A bill setting out exciting aspirations for people with special educational needs (SEN) could be stymied by funding reforms warns Alison Boulton.
Launching the Children and Families Bill this month, Children’s Minister Edward Timpson said the intention was to create a system that put children, parents and young people in the driving seat.
Legislation that prioritises support and aspiration for young people and their families is to be applauded as these values underpin the idea of education for all.
In the Green paper, published in March 2011, this was applied to those with SEN or learning difficulties and disabilities and the aim was to develop more joined-up provision for these learners by linking education, health and social care.
The new 0-25 system would promote joint assessment and improved choice to make planning a future simpler and less confrontational, leading to greater personal independence and employability.
The post-16 lobby has been strong and united and after two years, 53 clauses about children and young people with SEN are now included in the Children and Families Bill.
This is reflected in a new opening clause that requires local authorities (LAs) to take account of their views, wishes and feelings — very welcome, but important to ensure LAs have the capacity and skill to make this a reality.
We did not want a bill that was largely about schools and children, with a post-16 bolt-on that did not serve young people well.
We wanted young people to genuinely be at the heart of the proposals, actively engaged in their own assessments, supported to make well informed choices and encouraged to be aspirational about their adult lives.
This is why Natspec (The Association of National Specialist Colleges) is working with other post-16 providers to make sure that young people who need it can continue their education in an age appropriate setting, learning to live independently alongside people their own age.
There is a real risk the bill will allow schools to extend their provision up to the age of 25”

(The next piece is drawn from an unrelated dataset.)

1. calcium cerium oxide Ca<sub>2</sub>CeO<sub>4</sub> [Pbam, #55]: r²SCAN heat of formation -3.4 eV/atom
2. half-Heusler InLiSn: r²SCAN heat of formation -0.3 eV/atom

Students with complex learning difficulties may take longer to learn, need time to assimilate their learning or to use assistive technology, but there is a real risk the bill will allow schools to extend their provision up to the age of 25, which is hardly the ideal setting in which to prepare for adulthood and something we need to guard against.
So, while there is more work to do around the bill, it is good to have some very sound material to work with.
One of our biggest challenges is that running alongside the legislative reforms, but not subject to parliamentary scrutiny, is a set of funding reforms for those described as having ‘high needs’.
They will be introduced this coming September, a year before the SEN legislation, and are intended to create a ‘simple and transparent’ 0-25 funding system for all pupils and students with support costs of more than £10,000.
The proposals replace a single funding source, the Education Funding Agency (EFA), with three elements of funding, two of which come via the EFA but are determined differently, and the third being negotiated with and paid by each student’s home LA.
The creation of this system, involving the EFA, LAs and providers, has become so multi-faceted and bureaucratic that hours of time are being spent trying to understand and implement each aspect of it.
For LAs trying to forecast how many learners they will place, and where, there are massive capacity issues.
For providers trying to plan on the basis of forecasts which are fundamentally inaccurate, it presents significant risks. But most of all, for young people and their families caught up in its complexities, it is a real nightmare.
We are left with a dilemma — while the bill heralds a new, person-centred, joined up approach, an impersonal, overly bureaucratic and uncertain funding system can only fail to deliver these ambitions and urgently needs to be reviewed and amended.